The climate crisis no longer features in the coalition agreement. The press headlines are currently prioritizing other issues and green technologies are hardly getting any attention. However, the reality of the climate crisis has not disappeared. Companies are faced with the urgent task of making their business models fit for a climate-neutral future, not just for image reasons, but also with regard to the profitability of their companies. Sustainability has gone from being a sideshow, a nice-to-have, to a competitive factor.
This has long been accepted in the industry, Mittelstand and start-up scene. Investing in sustainability today will ensure security of supply, gains in efficiency, confidence of investors and a more resilient market position tomorrow. The Hinterland of Things conference shows just how serious entrepreneurs are about this. At the various panels, visitors heard how it works: with scalable solutions, concrete partnerships and the clear goal of bringing sustainable technologies into the economic mainstream.

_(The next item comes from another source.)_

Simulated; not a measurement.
{"formula": "SrLaPd2P2", "space_group": "P6_3/mmc", "property": "orbital make-up of the electronic states", "method": {"name": "r²SCAN, with Löwdin's projections of the states", "program": "our DFT code", "known_error": "In our tests on 61 crystals, our DFT code and VASP agreed within 0.05 eV on a centre and 1 point on a share nine times in ten, but another choice of orbitals often changes a share by 10 to 60% of itself, and typically moves a centre by 0.1 eV, or by 0.3 for an early metal's d and 0.7 for a metal's p."}, "notes": ["Our DFT code projects the states on free atoms' orbitals, made orthogonal by Löwdin's method, and our own script averages over energy, so counts and shares are approximate.", "A shell's centre is the mean energy of the middle 80% of its filled states, over all its element's atoms, and its marks are the means around their 10% and 90% points. Its count includes its share of the bonds, so a formally empty shell has one too.", "Energies are from the Fermi level, and states are counted down to −12 eV, or −17 for La 5d and P 3p. A shell may have gaps between its marks, so its centre is a mean and needn't be a level. Weight in a distant band can pull a mark far out, and the centre too.", "Densities of states are of both spins, and are converged to about 5%, except beside narrow peaks and in dips. Those at the Fermi level are averaged over about 0.1 eV, so beside a steep edge they take in its tail.", "The rest of the states lies in shells that aren't named, such as most elements' outer s, or in no orbital, as between the atoms. Most metals' empty p shells aren't projected on, so their neighbours' counts and shares take in part of that weight.", "The empty d shell of Sr is projected on for the shares, and not for the counts.", "The d shells of Sr and La are wide enough to take in part of the neighbours' states, so their weight in the filled states and at the Fermi level can be too high.", "The f shell of La is empty in the free atom, so its count is mixed in from other states, and its weight in the filled states and at the Fermi level depends much on the projection."], "structure": {"cell": {"a": 4.203, "c": 16.958}, "sites": [["Sr", "2a", 0, 0, 0], ["La", "2b", 0, 0, 0.25], ["Pd", "4f", "1/3", "2/3", 0.1281], ["P", "4f", "1/3", "2/3", 0.6292]], "relaxed_in": "r²SCAN", "starting_structure": "a calculated one, made by putting other elements into a structure from the Materials Project or the Crystallography Open Database and relaxing it with the learned potential PET-OMat"}, "values": {"filled_shells": {"La 5d": {"electrons_per_atom": 2.0, "centre_eV": null, "lower_mark_eV": null, "upper_mark_eV": -0.7}, "La 4f": {"electrons_per_atom": 0.2, "centre_eV": -1.86, "lower_mark_eV": -4.9, "upper_mark_eV": -0.4}, "Pd 4d": {"electrons_per_atom": 9.3, "centre_eV": -3.26, "lower_mark_eV": -4.8, "upper_mark_eV": -1.5}, "P 3p": {"electrons_per_atom": 4.1, "centre_eV": -2.88, "lower_mark_eV": -5.0, "upper_mark_eV": -0.6}}, "states_at_the_fermi_level_per_eV_per_atom": 0.22, "mean_states_per_eV_per_atom_in_ranges_from_the_fermi_level": {"−1.5 to 0 eV": 0.68, "−0.3 to 0 eV": 0.28, "0 to 0.3 eV": 0.21, "0 to 1.5 eV": 0.31}, "shares_at_the_fermi_level_percent": {"P 3p": 38, "Pd 4d": 28, "La 5d": 15, "Sr 4d": 7, "La 4f": 3, "the rest": 9}, "states_at_the_fermi_level_per_eV_per_atom_of_its_element": {"Sr 4d": 0.098, "La 5d": 0.2, "La 4f": 0.04, "Pd 4d": 0.18, "P 3p": 0.25}}, "ground_state": {"method": "r²SCAN", "program": "our DFT code", "energy_above_hull_meV_per_atom": 9, "magnetic_order": "none"}, "notes_on_the_results": {"notes": ["Part of La 5d lies far down, among the s bands, which pull its lower mark down to −8.2 eV, and can pull its centre too, which comes out at −2.84 eV, so neither is given as a value.", "Within 1.5 eV of the Fermi level the density of states, per eV and atom and averaged over about 0.1 eV, is highest (1.21) at −0.95 eV. It stays above half of that from −1.18 to −0.48 eV. Within 1.5 eV of the Fermi level it is lowest (0.17) at +0.60 eV.", "The remaining notes are on the crystal's structure and ground state.", "The crystal lies 9 meV per atom above another structure of this formula, one from Alexandria in space group P-3m1."]}, "run_times": {"this_property": ["Our DFT code, r²SCAN single point with density of states, 2 runs (12 atoms, 300 k-points, 1,296-point k-mesh for the density of states): 33 to 34 s each on 16 vCPUs (Intel Xeon).", "Of these, the runs added for the analysis of the shells (methods run: r²SCAN) used 9.1 vCPU-minutes.", "Of these, the runs added for the analysis of the Fermi level (methods run: r²SCAN) used 8.8 vCPU-minutes.", "A calculation may also rest on runs that weren't added for it."]}}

Sustainability does not start with the image brochure, but deep within the structures of companies: in production processes, supply chains, energy flows and data systems. The claim must be: If you’re going to do it, do it right. Companies that only see ESG criteria as fulfilling a duty are falling short. It is much more important to understand green tech as an integral part of the business strategy. This is because climate protection measures usually address several problems at the same time – for example, process optimization not only achieves climate-relevant reductions, but also saves personnel costs at the same time through greater efficiency. “I think it’s important that we successfully manage the issues that lie ahead of us. I see them as an invitation to change our perspective,” says Jochen Ziervogel, Co-Founder Enpal.
Regulation was a dominant topic at the GreenTech panels. There is hardly anywhere as much of it as in Germany, which also results in losing some motivated founders to other countries.

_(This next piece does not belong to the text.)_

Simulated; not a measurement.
{"formula": "Sr4Bi2O9", "space_group": "P2_1/c", "property": "point defect", "of": {"defect": "Sn on Bi's site", "site": ["Bi", "2b", 0.5, 0, 0]}, "method": {"name": "HSE06 supercell at one k-point, with the atoms held where r²SCAN left them after a search in PBEsol, and corrected for its size", "program": "VASP 6.6.1, with our DFT code for the band gap and the permittivities, and pydefect 0.10.1 for the correction"}, "notes": ["Charges from +1 to −1 were calculated, in a supercell of 120 atoms whose images lie 10.4 Å apart. There, at one mean-value k-point, away from Γ, VASP relaxed twelve defect structures with PBEsol, and then, with r²SCAN, the best at each charge that the defect held. A relaxation stops, often at its first step in the second functional, once it is predicted to gain under 4 meV more in the first or 8 meV in the second, and that gain is counted. One that runs out of steps may have up to 50 meV left. The size correction (after Kumagai and Oba) uses a static permittivity of 16 to 25 by axis. Of three sites it is on the one that is lowest at a charge of −1, by 0.25 and 0.26 eV in PBEsol. Its other charges were started only there, and on another site its levels may differ.", "This Sn has no valence electron left to give once the defect's charge is −1, so at +1 the further holes are on the host's atoms. Only the nearest neighbours are listed, so longer bonds may be left out.", "The remaining notes are on the crystal's structure and ground state.", "The gap in r²SCAN is typically 20 to 30% too narrow, by our tests."], "caution": "Some of these results are doubtful; see the notes after them.", "values": {"host_band_gap_eV": 2.36, "stable_charges": null, "transition_levels": [{"charges": "+1/-1", "above_valence_band_eV": null, "below_conduction_band_eV": null}]}, "structure": {"cell": {"a": 8.45, "b": 6.124, "c": 19.716, "beta": 114.96}, "sites": [["Sr", "4e", 0.0718, 0.0525, 0.8293], ["Sr", "4e", 0.1592, 0.001, 0.6673], ["Sr", "4e", 0.2499, 0.5528, 0.0097], ["Sr", "4e", 0.4177, 0.0477, 0.1667], ["Bi", "2a", 0, 0, 0], ["Bi", "2b", 0.5, 0, 0], ["Bi", "4e", 0.3303, 0.5069, 0.8376], ["O", "4e", 0.0912, 0.2107, 0.5548], ["O", "4e", 0.143, 0.6637, 0.5986], ["O", "4e", 0.1518, 0.0513, 0.3792], ["O", "4e", 0.194, 0.1896, 0.2462], ["O", "4e", 0.2166, 0.7133, 0.2788], ["O", "4e", 0.2256, 0.5388, 0.4666], ["O", "4e", 0.4623, 0.0336, 0.6907], ["O", "4e", 0.4697, 0.2046, 0.9065], ["O", "4e", 0.4967, 0.7176, 0.9353]], "relaxed_in": "r²SCAN", "starting_structure": "a guess, made by putting other elements into another crystal's structure, and relaxing or resizing it with learned potentials"}, "ground_state": {"method": "r²SCAN", "program": "our DFT code", "energy_above_hull_meV_per_atom": 0, "magnetic_order": "none"}, "notes_on_the_results": {"notes": ["VASP then ran HSE06 on two of the defect's structures and on the perfect cell, with the atoms held. Those are the states that were stable in r²SCAN or might become so, and the hybrid hasn't tested any other charge. The valence-band top is the perfect cell's highest level, moved by r²SCAN's step from its k-point to the true top, and the gap of 2.4 eV is HSE06's by our DFT code. These values leave out spin–orbit coupling, which widens the ground state's gap by 0.03 eV.", "As the Fermi level rises through the gap, the defect's charge seems to go from +1 to −1. (+1/−1) isn't settled: at a charge of 0, not every starting structure settled in the search for a distortion that traps its hole. Whatever that state's energy, the charges +1 and −1 cross 1.01 eV above the valence-band top and 1.35 eV below the conduction-band bottom, so the acceptor level is at least that deep. The charge of +1 may not be stable at all, since the state at a charge of 0 may lie lower.", "Counting from the valence-band top, the study from r²SCAN's energies, in the same gap, has (+1/−1) unsettled at 0.84 eV.", "At a charge of −1, it has 6 O at 2.10 to 2.13 Å, where Bi had 6 O at 2.14 Å. At a charge of +1, it has 6 O at 1.99 to 2.35 Å, where Bi had 6 O at 2.14 Å, and lies 0.4 Å off the site, and one O atom has moved 1.2 Å off its site, and two O have formed a bond of 1.51 Å.", "Not every starting structure settled in the search for a distortion that traps a hole at a charge of −1, so a lower state at a charge of 0 may have been missed."], "on_the_method": {"known_error": "Only two deep acceptors' levels were checked, which were 0.06 and 0.13 eV deeper than measured."}}, "run_times": {"this_property": ["Our DFT code, r²SCAN single point (60 atoms, 12 k-points): 12 s on 16 vCPUs (Intel Xeon).", "Our DFT code, HSE06 single point with band energies (60 atoms, 8 k-points, bands at 3 k-points): 4.8 min on 32 vCPUs (Intel Xeon).", "Our DFT code, r²SCAN single point with band energies (60 atoms, 30 k-points, bands at 4 k-points): 33 s on 16 vCPUs (Intel Xeon).", "Our DFT code, r²SCAN DFPT Γ-point phonons, permittivity and Born charges with their ground state (60 atoms, 24 k-points, further k-points of its own for the field's response): 22 min on 16 vCPUs (Intel Xeon).", "pydefect, finite-size charge corrections, 20 runs: 2 to 3 s each on 4 vCPUs, summing to 50 s.", "Its runs, timed or not, include those on the perfect crystal, and the semilocal search for the defect's structures."]}}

However, Jochen Ziervogel invites people to change their own attitude: “Of course, energy is highly regulated in Germany, but the important step here is to enter into a joint dialog. Because everyone here actually shares the interest in changing something,” says Ziervogel.
He is one of numerous founders at the Hinterland of Things conference whose start-ups demonstrate that earlier visions of the future have long since become marketable today, with added value in both directions: Companies are reducing their emissions, saving energy costs and automating regulatory obligations. All thanks to tangible technology and not as a marketing gimmick, but with great savings potential. At Fernride, for example, this is already happening at the Port of Hamburg, where one person looks after four autonomous trucks and can provide support in the event of problems: “It works 95% of the time without any errors.”
A real hook lies in the consistent implementation of the circular economy. Those who think in terms of ecological cycles not only reduce waste, but also create new business models: by reusing resources, through shared platforms and by intelligently combining production, usage and recycling.
However, this only works with genuine collaboration – between start-ups, Mittelstand, research and capital. Hinterland has shown how it works: this is where those come together who not only think ideas, but also implement them.
There is also consensus on this point: many technologies are ready. What they often lack is the leap from niche to industrial scale. This requires not only capital, but three more things: courage to standardize, political support and clear target markets. “We have to plug the energy supply gap now, but we have to think more long-term and politicians have to set the course for this. That means building decentralized systems and tackling regulation,” says Florian Hildebrand, founder of greenlyte.